Friday, 3 June 2011

Movie Going is a Lost Art




I’ve always loved going to the movies. There is something so magical about the big screen, the plush seats, the hushed conversations and the smell of heavily buttered popcorn. Unfortunately, movie theaters today are often overpriced, dirty and filled with obnoxious patrons who make comments throughout the entire film and exit the theater with a disgruntled look on their face. What happened to the era of The Majestic?

In New Orleans there is a one-screen historic movie theater on Prytania Street that has been beautifully refurbished. This theater puts glamour back into the movie going experience, and when I am away from New Orleans, it is one of the places I miss most.

This past Wednesday, I made my way uptown via the streetcar with the intention of getting a po’boy at Domilise’s before catching Prytania’s Classic Movie Series showing at noon. Unfortunately, I did not count on the glacial pace of the Streetcar (or the possibility of getting lost) and had to give up and go to Whole Foods for a quick snack (quelle horreur!)

This past week’s classic movie was Hitchcock’s Shadow of a Doubt. As I made my way to the theater I could see the line of golden agers waiting to buy their tickets. I had to smile because these men and women had been my Wednesday afternoon companions on many occasions. There would be a handful of teenagers and younger adults at the theater, but retirees make up the bulk of Prytania’s Classic Movie Series audience.

I eagerly peered inside the lobby, hoping I would see the star of Prytania Theatre…I searched the crowd for any trace of a wildly eccentric tie (his trade mark). Before I knew it, an elderly gentlemen, with thick-framed glasses, a bounce in his step, and an award winning smile waltz towards the theater entrance: the owner and emcee of Prytania Theater. He sported one of my favorite ties: “the Marilyn Monroe tie.” He greeted everyone that came into the theater with an exuberance that defied his 90+ years of age.

Once inside the theater, I settled down in my seat. I watched as more and more white-haired couples filed into the theater seats in front of me. The soft glow of the side chandeliers made their hair look like whiffs of cloud against a night sky. I love when the dancing popcorn and soda come up on screen gaily singing “Let’s all go to the lobby, let’s all go to the lobby, let’s all go to the lobby, and get ourselves a drink!”

Once everyone got settled, the emcee strode down the right isle, microphone in hand, as he began to introduce the movie.
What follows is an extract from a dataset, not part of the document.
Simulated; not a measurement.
{"material": "amorphous Sb₄₀S₃₂Se₂₈", "nominal_atomic_percent": {"S": 32.0, "Sb": 40.0, "Se": 28.0}, "how_its_cells_were_made": "A learned potential (a NEP) cooled 6 melts of about 100 atoms (starting temperature 1200 K) at 0.7 K/ps, under 0.3 GPa, and another, PET-MAD, annealed them. VASP, in r²SCAN+rVV10 without spin, then relaxed each glass's atoms and volume at 0 K. The melts were cooled under a load, which was chosen to bring six trial glasses near their measured densities. So fast a quench leaves more disorder than a real glass has, and the composition may really crystallise or unmix.", "cell": "Number 5 of 6. One cell's values scatter about the glass's.", "atoms_in_the_cell": {"S": 32, "Sb": 40, "Se": 28}, "structure": {"method": "A learned potential's quench, last relaxed in r²SCAN+rVV10 by our DFT code.", "cubic_cell_side_angstrom": 14.31, "positions_angstrom": {"S": [[2.15, 0.61, 9.45], [0.07, 9.45, 1.12], [12.11, 8.62, 9.75], [5.33, 5.16, 14.09], [12.87, 10.71, 4.27], [9.08, 5.14, 0.56], [13.45, 1.95, 7.75], [6.87, 2.26, 3.91], [10.88, 8.07, 6.57], [13.66, 5.18, 0.62], [3.84, 0.53, 3.92], [11.97, 2.55, 5.0], [1.5, 13.34, 1.77], [10.35, 13.59, 13.69], [13.8, 12.42, 13.24], [5.93, 10.9, 10.44], [9.16, 0.48, 5.22], [4.23, 12.38, 7.5], [7.54, 6.12, 11.45], [9.81, 0.61, 10.53], [0.08, 7.88, 6.5], [9.45, 11.34, 4.89], [5.02, 10.52, 1.72], [7.15, 13.44, 2.56], [10.36, 4.11, 11.79], [3.54, 12.35, 13.02], [6.39, 10.5, 5.0], [0.95, 13.45, 6.47], [5.96, 5.59, 8.28], [9.7, 4.87, 4.23], [4.07, 3.87, 5.55], [0.85, 4.42, 6.03]], "Sb": [[8.79, 6.78, 6.74], [3.93, 13.66, 1.67], [6.31, 0.38, 13.41], [10.39, 10.23, 9.05], [0.07, 2.21, 5.28], [4.45, 9.1, 4.47], [7.05, 3.77, 0.92], [11.03, 13.18, 4.73], [6.86, 3.76, 9.74], [10.79, 9.53, 3.68], [12.41, 9.14, 12.2], [6.53, 3.79, 5.84], [13.14, 11.51, 1.73], [14.22, 14.09, 8.66], [3.9, 12.39, 10.43], [8.98, 6.57, 2.55], [12.61, 6.29, 5.96], [0.45, 8.49, 3.38], [11.24, 2.58, 10.08], [7.29, 10.96, 2.77], [6.63, 14.28, 4.8], [3.19, 5.45, 11.3], [7.61, 12.71, 10.68], [2.09, 10.35, 12.82], [3.08, 0.25, 7.19], [9.5, 0.48, 7.79], [2.39, 10.76, 6.95], [11.34, 3.57, 2.86], [11.77, 13.35, 11.7], [5.96, 10.37, 13.7], [11.0, 1.59, 14.21], [0.61, 0.16, 14.09], [6.19, 7.45, 9.9], [0.99, 3.86, 8.48], [13.48, 5.36, 12.47], [4.08, 2.94, 3.27], [1.72, 4.9, 0.97], [5.32, 7.25, 1.08], [0.46, 7.6, 9.01], [9.93, 6.25, 10.61]], "Se": [[9.93, 10.7, 11.52], [0.51, 7.56, 12.08], [11.05, 7.21, 13.1], [7.75, 2.48, 13.07], [4.07, 8.76, 7.02], [2.66, 6.09, 8.74], [4.45, 3.28, 10.72], [8.11, 8.67, 8.51], [7.95, 12.71, 8.12], [9.58, 4.79, 8.16], [13.27, 5.42, 9.1], [6.53, 6.17, 3.27], [6.52, 1.95, 7.69], [9.71, 1.64, 2.15], [4.18, 8.69, 12.87], [5.82, 0.4, 10.83], [2.32, 6.72, 2.72], [1.32, 3.78, 11.86], [13.03, 0.92, 1.39], [2.65, 11.0, 4.35], [7.49, 8.33, 0.01], [2.02, 10.47, 10.19], [13.12, 1.41, 11.54], [1.45, 2.89, 2.67], [11.61, 13.11, 7.3], [10.75, 10.6, 1.26], [12.68, 6.88, 3.38], [4.17, 1.48, 0.1]]}}, "density": {"method": "The volume that VASP's r²SCAN+rVV10 gave after the learned potential's quench.", "known_error": "It was about 4% under the measured density in 32 chalcogenide glasses and films.", "g_per_cm3": 4.59}, "thermal_conductivity": {"method": "Calculated by the harmonic theory of Allen and Feldman, in r²SCAN+rVV10 without spin, by our plane-wave PAW DFT code. That relaxed the cell's atoms again at its volume, to 0.003 eV/Å, and found its force constants by perturbation theory, at 300 eV and Γ. They were interpolated to 4×4×4 wavevectors, with the long-ranged forces of the Born charges. A mode's diffusivity sums its couplings to the others by the heat flux, and we gave that sum's delta function a Gaussian's standard deviation of 0.39 meV, which is four spacings of the lower half of the modes. The modes have Bose–Einstein statistics, and the structure is frozen at every temperature. Anharmonicity, the long free paths of sound waves, any electrons' heat and a film's interfaces are left out.", "known_error": "It usually reads low, and it failed its check on changes. For about 35 chalcogenide glasses and films at room temperature, it gave a median of about 0.75 of the measured value, and 0.6 to 1.15 for eight in ten. Most bulk selenides read about 0.7, as did Ge₂Sb₂Te₅, the best-measured film, while one laboratory's films and two Te-rich glasses mostly read high. It followed the changes among bulk Ge–Ga–Se glasses, but among like tellurides it did worse than assuming none. Other temperatures are unchecked, and many such glasses soften or crystallise below 600 K.", "cautions": ["Some of these results are doubtful; see the notes after them."], "at_300_k_w_per_m_k": 0.187, "along_x_y_and_z_at_300_k_w_per_m_k": [0.185, 0.182, 0.194], "by_temperature_w_per_m_k": {"100 K": 0.16, "150 K": 0.174, "200 K": 0.181, "250 K": 0.185, "300 K": 0.187, "400 K": 0.189, "500 K": 0.19, "600 K": 0.191}, "notes_on_the_results": {"cautions": ["In this cell, some interpolated modes away from Γ are imaginary, and are left out."]}}, "dielectric_response": {"method": "Perturbation theory in r²SCAN+rVV10 by our DFT code, on one shifted k-point, with the ions' part from the harmonic modes at Γ. One soft mode can dominate that part in a cell.", "known_error": "These weren't checked against measurements, and defect levels in a quenched cell's gap can inflate them. In 99 chalcogenide cells the electronic constant was a median 6% above that of a method in VASP, and the static one 9%.", "electronic_dielectric_constant": 9.02, "static_dielectric_constant": 27.3, "mean_born_charges_e": {"S": -2.23, "Sb": 3.25, "Se": -2.1}}, "run_times": ["r²SCAN+rVV10 relaxation, perturbation theory with a field and Allen–Feldman sums in our DFT code (100 atoms): 982 s on 16 vCPUs (AMD EPYC)."]}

He informed us that Hitchcock refused to film this particular movie in Technicolor because he thought that black and white would create more drama. Our emcee also shared another morsel of trivia with us: the tune that Charlie hums throughout the film is the “Merry Widow Waltz”—a clue to the mysterious murders that have plagued the East Coast. After his introduction, our emcee finished his speech as he always does: by pointing up towards the projection room while stating, “I’ll keep talking until you start the film…I promise ya, I’ll keep talking, just watch me….” After a dramatic pause the film starts to roll and hush falls over the crowd…

After the movie, there is complimentary cake and cookies for all the patrons of the theater. This tradition creates such a wonderful community atmosphere because everyone sticks around to chat and share stories of their youth. You can’t help but leave Prytania with a smile on your face, and longing in your heart for the next visit.